Driven by the growth of additional teclom services and next generation infrastructure, the worldwide service provider routers (SPR) market totalled US1.9 billion last year, according to Gartner Dataquest.

The sector ended the year on a positive note, the core SPR segment hitting US$185 million in the fourth quarter. This Q4 recovery suggests that excess capacity may have been utilised and that carrier space spending will resume.

The core or carrier class backbone routers were driven by the edge router segment, such as carrier class edge and aggregation routers, which consolidate high speed internet traffic and provide IP services. This was caused by the fact that an increase of traffic in the edge eventually results in more bandwidth requirements in the backbone.

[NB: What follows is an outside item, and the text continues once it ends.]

First-principles data

rigid-ion Morse (force field) run on alpha-quartz SiO2 in P3_221 finished: volume per atom = 12.7 Å³ per atom [observed: volume = 12.55 Å³/atom (diffraction)]
GGA-PBE run on Cd1 O3 Zn2 (100) surface in C2, 15.3 Å film finished: VBM depth below vacuum = 5.63 eV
Computed values

gas-phase dissociative electron attachment e⁻ + Me2CO → CH3C(O)CH2 + H⁻, parent molecule: acetone by PBE0-D3(BJ)//ωB97X-D3(BJ) (remark: not checked against measurements) → thermodynamic threshold energy at 0 K 3.35 eV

"Overall IP routing market growth is a direct result of new market penetration and a trend toward transformation from existing networks to an IP/MPLS consolidation," says Jennifer Liscom, principal analyst for Gartner Dataquest's worldwide telecommunications & networking group.

"Customers as a whole are looking for more than just routing functionality. They're requiring value-added services in addition to complementing their existing platforms and expanding to new technologies,” she says.

In the vendor competition, Cisco Systems, and to a lesser extent, Juniper dominated the market. The two accounted for 86.9% of all SPR revenue in 2002. Cisco also led the way in terms of shipments, securing 55.3% of the market. Juniper was again in second, spurred on by its lead in the broadband aggregation segment of the market and a 10% increase in the core market in Q4.

"Although the SPR market showed signs of levelling off at the end of 2002, the outlook for the market remains relatively flat in 2003," says Liscom. "Strong sales in edge and broadband aggregation routers will lead to recovery in the core, but recovery for the SPR market is still not expected until early 2004."